September 6th, 2012 at 1:46 PM
Lido Pimienta: My studio is wherever I’m working, and this stuff takes space. What I really need is a tent, a big-ass tent!
Lena Suksi: Those are nice shoes.
Lido Pimienta: Yeah, they’re six or seven years old. One says left and the other says right.
Lena Suksi: You’ve got a habit of drawing on all available surfaces – handmade books, shoes, guitars – but you’d agree that you’ve mostly used artists’ materials before.
Lido Pimienta: Card, paper, markers, fabric. But I want to tackle all materials, all dimensions. Yes, the closest I’ve come has been recycling, cereal boxes to make my handmade books.
For this installation, I wanted chickenwire, for papier-mâché, which I’ve used a lot. Then I saw this orange material, and I thought, wow, I have to work with that – so you make it work.
It’s flexible, it’s very much a textile. And when you overlay the layers of plastic… it’s as if it’s woven, or like mesh. It’s stunning. I just have to figure out a method of construction.
I’m going to make a dress out of this.
Lena Suksi: Can you sew? Wait, I’d forgotten about the puppets and toys you’d made.
Lido Pimienta: Yeah, I can sew and weave. Handstitch. Things are usually possible!
Lena Suksi: But this material, it’s also industrial.
Lido Pimienta: Yes, and it’s interesting to carry that kind of material to the festival. All these kids think they’re getting back to nature on the island when they’re coming to see this stage, these stages built overnight, and these people playing who live downtown, mostly. We are bringing the city there!
Lena Suksi: Bookbinding, and sewing becoming a public proposition.

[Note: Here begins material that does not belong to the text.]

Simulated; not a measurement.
{"series": "Ni(Me-amd)* → Ni* + Me-amd* (Me-amd is N,N'-dimethylacetamidinate, C4H9N2), on the clean faces of conductors", "what_changes": "the face", "about": "These values are gathered from the members' own records, and the series may have further members that aren't given here. A pair of members is compared in the methods that have both. The methods disagree on it if two put it in opposite orders, each by more than any stated margin, and it's otherwise too close to tell if one is within that margin. Signs are counted likewise. A percentage is null where the mean size is within the margin. Agreement between methods doesn't show that they're right.", "quantities": [{"quantity": "the reaction's energy, in eV", "methods_and_checks": ["Plane-wave PAW DFT. rev-vdW-DF2 made the structures and vibrations, from starts that learned potentials proposed, and r²SCAN+rVV10, optB88-vdW and RPBE are single points on those structures. optB88-vdW is close kin to rev-vdW-DF2, so their agreement shows little, and RPBE has no dispersion, so it binds large fragments too weakly. A star marks what is adsorbed. Each fragment is alone in its cell on a clean face, where a film that grows is crowded and rough. Energies are electronic, with no zero-point energy unless they say so. Against 9 binding energies of H, O and small molecules on Ru, Rh and Ir, derived from measurements, the mean absolute error was 0.33 eV (29% of the mean size) in rev-vdW-DF2, 0.49 (43%) in r²SCAN+rVV10, 0.33 (29%) in optB88-vdW and 0.29 (25%) in RPBE. In rev-vdW-DF2, all of them were too strong. RPBE's error is mostly that of NH₃ and two alkanes, which it binds too weakly or not at all. In rev-vdW-DF2, 7 differences between them of over 0.2 eV (0.61 on average) were 25% off, and 100% had the right sign. So rev-vdW-DF2 missed our pass mark (0.2 eV and 25%, with differences under 50% off and 85% right in sign). Trends between faces are barely tested. No measured case had a halogen, a precursor or a large ligand, or was on Mo or a compound. In all 26 whole reactions that were checked against tabulated enthalpies (of metal halides, carbonyls and RuO₄), all four methods put the way from the gaseous precursor to the film too far uphill, by a mean 1.6 to 1.9 eV a molecule (47% to 57% of the mean size). Their spread doesn't show this error, and how it's shared among the steps is unknown."], "members": [{"member": "NiAl(110)", "rev-vdW-DF2": 0.23, "r²SCAN+rVV10": 0.32, "optB88-vdW": 0.21, "RPBE": 0.38}, {"member": "NiSi(111)", "rev-vdW-DF2": -0.07, "r²SCAN+rVV10": -0.13, "optB88-vdW": -0.06, "RPBE": 0.15}, {"member": "NiSi₂(111)", "rev-vdW-DF2": 0.41, "r²SCAN+rVV10": 0.39, "optB88-vdW": 0.41, "RPBE": 0.49}, {"member": "δ-Ni₂Si(100)", "rev-vdW-DF2": 0.11, "r²SCAN+rVV10": 0.2, "optB88-vdW": 0.05, "RPBE": 0.02}], "agreement": {"margin": 0.05, "all methods but RPBE": {"on_each_member's_sign": {"agree": 3, "disagree": 0, "too_close_to_tell": 1}, "on_each_pair's_order": {"agree": 6, "disagree": 0}}, "all methods": {"on_each_member's_sign": {"agree": 2, "disagree": 1, "too_close_to_tell": 1}, "on_each_pair's_order": {"agree": 5, "disagree": 1}}, "r²SCAN+rVV10 against rev-vdW-DF2": {"on_each_member's_sign": {"agree": 4, "disagree": 0}, "on_each_pair's_order": {"agree": 6, "disagree": 0}, "mean_difference": 0.025, "mean_absolute_difference_as_percent_of_the_mean_size": 31.7, "mean_absolute_difference_in_changes_between_members_as_percent_of_their_mean_size": 35.9}, "optB88-vdW against rev-vdW-DF2": {"on_each_member's_sign": {"agree": 3, "disagree": 0, "too_close_to_tell": 1}, "on_each_pair's_order": {"agree": 6, "disagree": 0}, "mean_difference": -0.0175, "mean_absolute_difference_as_percent_of_the_mean_size": 11.0, "mean_absolute_difference_in_changes_between_members_as_percent_of_their_mean_size": 14.7}, "RPBE against rev-vdW-DF2": {"on_each_member's_sign": {"agree": 2, "disagree": 1, "too_close_to_tell": 1}, "on_each_pair's_order": {"agree": 5, "disagree": 1}, "mean_difference": 0.09, "mean_absolute_difference_as_percent_of_the_mean_size": 65.9, "mean_absolute_difference_in_changes_between_members_as_percent_of_their_mean_size": 64.1}}}, {"quantity": "the barrier, as the rise from the reactants to the highest of them, the top and the products, in eV", "methods_and_checks": ["Plane-wave PAW DFT. rev-vdW-DF2 made the structures and vibrations, from starts that learned potentials proposed, and r²SCAN+rVV10, optB88-vdW and RPBE are single points on those structures. optB88-vdW is close kin to rev-vdW-DF2, so their agreement shows little, and RPBE has no dispersion, so it binds large fragments too weakly. A star marks what is adsorbed. Each fragment is alone in its cell on a clean face, where a film that grows is crowded and rough. Energies are electronic, with no zero-point energy unless they say so. Against 15 barriers of small molecules on Ru, Rh, Ir and NiAl, derived from measurements (three are those of functionals that match molecular beams, one of them RPBE), the mean absolute error was 0.41 eV (46% of the mean size) in rev-vdW-DF2, 0.50 (55%) in r²SCAN+rVV10, 0.35 (39%) in optB88-vdW and 0.16 (18%) in RPBE. On average rev-vdW-DF2 put the 7 from the gas 0.56 eV (77%) too low, the 5 splittings on the surface 0.29 eV (31%) too low and the 3 recombinations 0.28 eV (22%) too high. In rev-vdW-DF2, 29 differences between them of over 0.2 eV (0.87 on average) were 58% off, and 86% had the right sign. So rev-vdW-DF2 missed our pass mark (0.2 eV and 25%, with differences under 50% off and 85% right in sign). RPBE met it. Trends between faces are barely tested. No measured case had a halogen, a precursor or a large ligand, or was on Mo or a silicide. In all 26 whole reactions that were checked against tabulated enthalpies (of metal halides, carbonyls and RuO₄), all four methods put the way from the gaseous precursor to the film too far uphill, by a mean 1.6 to 1.9 eV a molecule (47% to 57% of the mean size). Their spread doesn't show this error, and how it's shared among the steps is unknown."], "members": [{"member": "NiAl(110)", "note": "On a rigid slab the saddle has no imaginary mode, so its lowest one is left out of the rates.", "rev-vdW-DF2": 0.43, "r²SCAN+rVV10": 0.49, "optB88-vdW": 0.44, "RPBE": 0.78}, {"member": "NiSi(111)", "rev-vdW-DF2": 0.63, "r²SCAN+rVV10": 0.65, "optB88-vdW": 0.62, "RPBE": 0.72}, {"member": "NiSi₂(111)", "note": "The minimum before the top already lies 1.21 eV above the reactants' states, so a path that avoids it may be much lower.", "rev-vdW-DF2": 1.28, "r²SCAN+rVV10": 1.33, "optB88-vdW": 1.25, "RPBE": 1.29}, {"member": "δ-Ni₂Si(100)", "rev-vdW-DF2": 0.4, "r²SCAN+rVV10": 0.48, "optB88-vdW": 0.36, "RPBE": 0.26}], "agreement": {"margin": 0.05, "all methods but RPBE": {"on_each_member's_sign": {"agree": 4, "disagree": 0}, "on_each_pair's_order": {"agree": 5, "disagree": 0, "too_close_to_tell": 1}}, "all methods": {"on_each_member's_sign": {"agree": 4, "disagree": 0}, "on_each_pair's_order": {"agree": 4, "disagree": 1, "too_close_to_tell": 1}}, "r²SCAN+rVV10 against rev-vdW-DF2": {"on_each_member's_sign": {"agree": 4, "disagree": 0}, "on_each_pair's_order": {"agree": 5, "disagree": 0, "too_close_to_tell": 1}, "mean_difference": 0.0525, "mean_absolute_difference_as_percent_of_the_mean_size": 7.7, "mean_absolute_difference_in_changes_between_members_as_percent_of_their_mean_size": 6.7}, "optB88-vdW against rev-vdW-DF2": {"on_each_member's_sign": {"agree": 4, "disagree": 0}, "on_each_pair's_order": {"agree": 5, "disagree": 0, "too_close_to_tell": 1}, "mean_difference": -0.0175, "mean_absolute_difference_as_percent_of_the_mean_size": 3.3, "mean_absolute_difference_in_changes_between_members_as_percent_of_their_mean_size": 6.0}, "RPBE against rev-vdW-DF2": {"on_each_member's_sign": {"agree": 4, "disagree": 0}, "on_each_pair's_order": {"agree": 4, "disagree": 1, "too_close_to_tell": 1}, "mean_difference": 0.0775, "mean_absolute_difference_as_percent_of_the_mean_size": 21.5, "mean_absolute_difference_in_changes_between_members_as_percent_of_their_mean_size": 54.6}}}]}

Lido makes loose conical cylinders out of the orange fencing material. She tapes them together and debates her fusion options.
Lido Pimienta: Fire is not the answer. Is wire the answer? Zip-ties.
I plan to repurpose the fence to create a fence out of shapes, giving my organ organs. My instrument is very important to me, it’s an extension of myself, so I want to give it literal life by attaching these shapes. I mean, it has a body, that I’ve painted, but I want it to have the interior as well as the exterior.
Lena Suksi: Where your drawings have been figurative, you’re animating what’s inanimate:
Lido Pimienta: No, I’d say the instrument gives me an obvious opportunity to decorate. When I perform, it’s always with me… it needs to be a canvas, as well as a tool.
Lena Suksi: Singing, or making, do either take precedence?
Lido Pimienta: Well, both are making! One might reach farther but I have to make the switch because they are different ways of feeling about a project.
Lena Suksi: What do you think about making as a kind of revenge against what you feel to be absent, or weak? You sing about love, hope, togetherness, etc, but there’s an underlying defiance. I think there’s something very aggressive about your kind of production, even with its messages of compassion.
Lido Pimienta: I don’t know how I feel about that concept, “revenge”. Definitely, although I’m open to collaboration, of the ways I work are about autonomy. My songs were about encouraging people to be close to one another, but for this album, I would say that it was important for me to create a different kind of story, mysticizing and protecting myself. A while ago I was feeling very upset. Many things were going wrong for me. I saw the tarot reader and they pulled up a card, La Papessa, the popess, and that was how I came to understand that I had to answer these questions: where I am now, where I need to be, and what I need to do, in that order. And now it’s a chance for that kind of indepence. Calm, and protective! Not angry. Looking inward.
Lena Suksi: You’re responsible for a lot of people.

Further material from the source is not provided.